Required action:
According to the passage about Stephen King's popularity, how many King works of fiction does the book give "Constant Readers" the latest information about?

Source document:
[Start of section]

This combination of surging technology, deregulation, the change in marketing tactics by entertainment software “manufacturers” and the splintering of the media has had two major results – freedom of choice for the consumer, and an unprecedented demand for new product.
King sat at the epicentre of this change. Here was a man who was capable of, and interested in, creating large volumes of entertainment product. Here was a man in touch with cultural trends (brand names, popular and sub-culture music themes and other cultural iconography abound in King’s works). And here was a need. The perfect marriage was consummated, with King creating the raw material in droves and the publishing and filmed entertainment worlds providing it to the consumer in unprecedented quantities.
Today, anyone can easily find a King movie or mini-series on a television channel near him. Anyone can find a King movie on the big screen or dozens of them at ther local video store. We can all find all his mainstream books still in print at the local bookstore or on-line seller, at the library or second hand bookshop. Those who prefer the audiobook will find the majority of his works available in that form. The user of the Internet will find hundreds of websites and chatrooms dedicated to the world of King. Bands perform songs based on King material. With the general exception of the live stage and the musical it is hard to think of an entertainment mode that has evaded King’s successful reach.
It is the combination of King’s brilliance as a storyteller with his strong willingness to experiment with new modes of delivery and the fundamental change in the entertainment market that has resulted in the sheer size and impact of the phenomenon that is King.
The Proof
As any hard core King fan knows there are those who “refuse” to read King (one often wonders if some of these people are actually readers at all), writing him off as “that horror writer” or similar put-downs. Try surprising these doubters with the simple riposte; Did you enjoy The Shawshank Redemption? For the vast majority of moviegoers the answer is Yes. How about The Green Mile and Stand by Me? Almost always yes again. Try informing the doubter that these are King stories, and highly accurate to the book versions. Jam in a bit of The Shining for the serious movie snob (the ones for whom Kubrick could do no wrong) and the doubter will be on the way to conversion, or at least may be left muttering, inanely.
In Conclusion
This book’s value lies firmly in providing King’s “Constant Readers”7 with the latest information about 99 King works of fiction that they may not know of and, in the case of most pieces, have not read. These works of prose, poems and screenplays represent a significant portion of King’s output and a study of them contributes immensely to understanding how an obscure, hardscrabble Maine schoolteacher, with no more than talent, craftsmanship, dreams and determination, became the most popular storyteller of his time.
What is the Joy of Stephen King? Should the man answer the question himself but two words should suffice – “The Story”.

[End of section]

Information shown:
[Start of section]

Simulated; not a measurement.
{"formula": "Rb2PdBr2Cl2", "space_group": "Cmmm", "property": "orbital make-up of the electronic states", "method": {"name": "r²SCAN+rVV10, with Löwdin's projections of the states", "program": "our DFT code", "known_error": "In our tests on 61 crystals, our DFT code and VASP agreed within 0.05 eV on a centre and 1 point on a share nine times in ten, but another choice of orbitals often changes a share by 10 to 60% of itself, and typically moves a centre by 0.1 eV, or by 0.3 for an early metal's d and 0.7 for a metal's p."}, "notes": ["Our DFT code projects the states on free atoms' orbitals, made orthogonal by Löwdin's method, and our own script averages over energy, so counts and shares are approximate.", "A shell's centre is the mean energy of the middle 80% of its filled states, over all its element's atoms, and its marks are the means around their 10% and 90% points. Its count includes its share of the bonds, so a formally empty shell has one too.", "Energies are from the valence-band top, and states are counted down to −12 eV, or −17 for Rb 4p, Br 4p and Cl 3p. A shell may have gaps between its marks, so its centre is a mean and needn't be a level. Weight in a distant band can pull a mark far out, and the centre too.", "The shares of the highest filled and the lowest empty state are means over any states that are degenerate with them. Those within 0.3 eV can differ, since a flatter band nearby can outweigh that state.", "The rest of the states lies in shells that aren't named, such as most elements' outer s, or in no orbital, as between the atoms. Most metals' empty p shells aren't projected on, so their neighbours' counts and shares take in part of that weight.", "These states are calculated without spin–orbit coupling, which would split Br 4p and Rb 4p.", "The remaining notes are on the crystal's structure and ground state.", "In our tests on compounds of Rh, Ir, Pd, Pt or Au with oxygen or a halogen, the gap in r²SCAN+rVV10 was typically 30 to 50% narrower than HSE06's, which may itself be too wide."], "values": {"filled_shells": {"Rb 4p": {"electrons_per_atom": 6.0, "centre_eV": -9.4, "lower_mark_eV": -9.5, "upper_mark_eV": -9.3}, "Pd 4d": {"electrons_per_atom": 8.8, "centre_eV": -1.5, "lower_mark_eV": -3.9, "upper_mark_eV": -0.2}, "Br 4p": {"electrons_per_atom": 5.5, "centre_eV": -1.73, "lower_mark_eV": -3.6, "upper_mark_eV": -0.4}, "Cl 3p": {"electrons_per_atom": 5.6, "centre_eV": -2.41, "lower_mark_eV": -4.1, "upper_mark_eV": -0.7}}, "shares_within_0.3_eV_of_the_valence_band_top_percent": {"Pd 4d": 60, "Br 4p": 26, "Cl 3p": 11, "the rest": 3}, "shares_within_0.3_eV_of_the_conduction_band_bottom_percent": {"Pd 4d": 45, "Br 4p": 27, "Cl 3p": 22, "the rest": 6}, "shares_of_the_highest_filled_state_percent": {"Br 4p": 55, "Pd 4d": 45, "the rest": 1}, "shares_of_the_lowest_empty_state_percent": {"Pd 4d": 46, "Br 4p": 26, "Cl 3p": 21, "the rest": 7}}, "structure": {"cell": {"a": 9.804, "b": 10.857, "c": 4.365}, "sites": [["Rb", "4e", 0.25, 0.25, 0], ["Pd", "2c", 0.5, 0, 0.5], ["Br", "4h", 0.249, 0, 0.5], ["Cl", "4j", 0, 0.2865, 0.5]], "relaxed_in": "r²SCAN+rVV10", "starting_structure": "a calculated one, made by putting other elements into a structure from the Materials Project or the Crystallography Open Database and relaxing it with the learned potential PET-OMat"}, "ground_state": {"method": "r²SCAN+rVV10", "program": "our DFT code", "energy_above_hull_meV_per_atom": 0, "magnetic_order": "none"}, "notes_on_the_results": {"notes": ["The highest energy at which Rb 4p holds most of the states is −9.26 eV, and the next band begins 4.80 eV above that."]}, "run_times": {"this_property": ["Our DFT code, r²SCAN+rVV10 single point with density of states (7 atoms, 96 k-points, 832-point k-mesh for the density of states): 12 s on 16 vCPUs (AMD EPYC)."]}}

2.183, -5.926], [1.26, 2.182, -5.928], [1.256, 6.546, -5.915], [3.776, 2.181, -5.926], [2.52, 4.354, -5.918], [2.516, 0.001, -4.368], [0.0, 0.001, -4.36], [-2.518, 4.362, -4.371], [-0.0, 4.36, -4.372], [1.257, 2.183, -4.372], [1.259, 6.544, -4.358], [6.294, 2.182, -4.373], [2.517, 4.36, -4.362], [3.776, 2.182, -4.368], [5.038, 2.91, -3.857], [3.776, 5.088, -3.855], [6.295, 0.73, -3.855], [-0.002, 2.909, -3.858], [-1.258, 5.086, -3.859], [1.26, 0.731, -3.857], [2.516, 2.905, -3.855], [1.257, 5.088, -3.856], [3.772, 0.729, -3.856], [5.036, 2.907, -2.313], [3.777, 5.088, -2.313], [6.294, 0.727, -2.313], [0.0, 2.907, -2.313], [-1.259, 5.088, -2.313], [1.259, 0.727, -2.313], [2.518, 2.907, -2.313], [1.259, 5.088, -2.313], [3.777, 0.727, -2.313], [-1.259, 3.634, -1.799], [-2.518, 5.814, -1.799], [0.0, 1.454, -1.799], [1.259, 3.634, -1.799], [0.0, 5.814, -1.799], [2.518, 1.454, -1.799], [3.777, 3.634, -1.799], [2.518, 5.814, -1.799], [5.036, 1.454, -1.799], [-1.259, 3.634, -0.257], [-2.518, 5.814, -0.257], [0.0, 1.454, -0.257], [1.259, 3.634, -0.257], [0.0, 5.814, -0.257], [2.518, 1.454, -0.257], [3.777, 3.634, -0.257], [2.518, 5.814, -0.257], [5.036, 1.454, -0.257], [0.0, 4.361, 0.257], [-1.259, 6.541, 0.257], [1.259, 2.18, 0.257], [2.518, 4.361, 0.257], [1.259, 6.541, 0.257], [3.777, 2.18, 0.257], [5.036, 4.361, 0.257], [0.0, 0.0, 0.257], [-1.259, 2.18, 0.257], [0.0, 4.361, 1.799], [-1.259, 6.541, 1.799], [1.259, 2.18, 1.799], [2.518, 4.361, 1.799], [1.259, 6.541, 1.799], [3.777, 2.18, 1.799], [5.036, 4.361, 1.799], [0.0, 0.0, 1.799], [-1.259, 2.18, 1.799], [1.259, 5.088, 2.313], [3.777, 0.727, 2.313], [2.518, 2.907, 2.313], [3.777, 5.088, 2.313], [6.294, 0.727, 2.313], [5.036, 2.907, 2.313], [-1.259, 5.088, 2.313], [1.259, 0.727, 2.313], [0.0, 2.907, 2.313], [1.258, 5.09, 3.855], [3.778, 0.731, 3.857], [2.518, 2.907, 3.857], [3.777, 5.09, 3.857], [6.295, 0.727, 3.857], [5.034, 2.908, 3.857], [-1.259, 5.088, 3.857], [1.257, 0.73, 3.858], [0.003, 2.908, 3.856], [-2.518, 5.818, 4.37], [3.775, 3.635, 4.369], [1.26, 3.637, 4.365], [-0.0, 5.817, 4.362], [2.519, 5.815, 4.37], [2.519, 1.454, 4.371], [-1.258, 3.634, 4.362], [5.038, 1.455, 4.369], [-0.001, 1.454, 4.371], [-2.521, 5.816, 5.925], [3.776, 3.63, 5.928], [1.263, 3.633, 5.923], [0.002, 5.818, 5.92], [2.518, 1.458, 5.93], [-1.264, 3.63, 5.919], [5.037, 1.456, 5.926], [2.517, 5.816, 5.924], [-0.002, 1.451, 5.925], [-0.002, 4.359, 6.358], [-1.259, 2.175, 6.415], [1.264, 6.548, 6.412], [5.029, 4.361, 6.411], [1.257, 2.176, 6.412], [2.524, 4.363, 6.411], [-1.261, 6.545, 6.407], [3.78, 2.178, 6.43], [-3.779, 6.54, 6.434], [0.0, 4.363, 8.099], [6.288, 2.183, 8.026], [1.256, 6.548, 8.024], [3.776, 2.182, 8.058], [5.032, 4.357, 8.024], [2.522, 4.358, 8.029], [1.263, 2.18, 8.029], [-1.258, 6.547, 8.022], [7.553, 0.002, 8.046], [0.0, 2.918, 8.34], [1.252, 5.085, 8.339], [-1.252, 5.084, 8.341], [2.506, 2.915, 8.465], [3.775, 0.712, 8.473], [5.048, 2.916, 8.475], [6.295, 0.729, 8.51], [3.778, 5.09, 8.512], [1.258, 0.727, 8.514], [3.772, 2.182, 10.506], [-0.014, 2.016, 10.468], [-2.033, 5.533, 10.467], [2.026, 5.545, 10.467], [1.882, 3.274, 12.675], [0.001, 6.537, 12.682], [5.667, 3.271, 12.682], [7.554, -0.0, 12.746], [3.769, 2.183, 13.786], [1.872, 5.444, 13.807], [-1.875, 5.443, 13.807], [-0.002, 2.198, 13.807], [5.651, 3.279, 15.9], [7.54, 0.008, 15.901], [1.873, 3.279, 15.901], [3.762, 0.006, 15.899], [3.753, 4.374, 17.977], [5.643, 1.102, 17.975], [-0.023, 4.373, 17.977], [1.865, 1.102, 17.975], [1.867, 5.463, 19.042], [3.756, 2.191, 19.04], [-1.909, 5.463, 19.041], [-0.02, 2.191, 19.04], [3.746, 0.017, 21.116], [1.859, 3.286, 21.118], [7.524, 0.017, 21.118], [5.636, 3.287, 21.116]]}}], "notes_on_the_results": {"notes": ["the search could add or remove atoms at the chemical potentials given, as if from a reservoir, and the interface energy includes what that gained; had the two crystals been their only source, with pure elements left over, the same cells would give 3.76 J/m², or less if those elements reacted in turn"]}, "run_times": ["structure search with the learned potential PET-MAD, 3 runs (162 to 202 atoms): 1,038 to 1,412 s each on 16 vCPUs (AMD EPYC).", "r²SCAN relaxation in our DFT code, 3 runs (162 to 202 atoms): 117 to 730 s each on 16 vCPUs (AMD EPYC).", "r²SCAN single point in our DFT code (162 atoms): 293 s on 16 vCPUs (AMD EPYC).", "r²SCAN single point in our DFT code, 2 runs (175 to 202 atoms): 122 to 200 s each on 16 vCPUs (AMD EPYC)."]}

[End of section]

Solution to the exercise:
99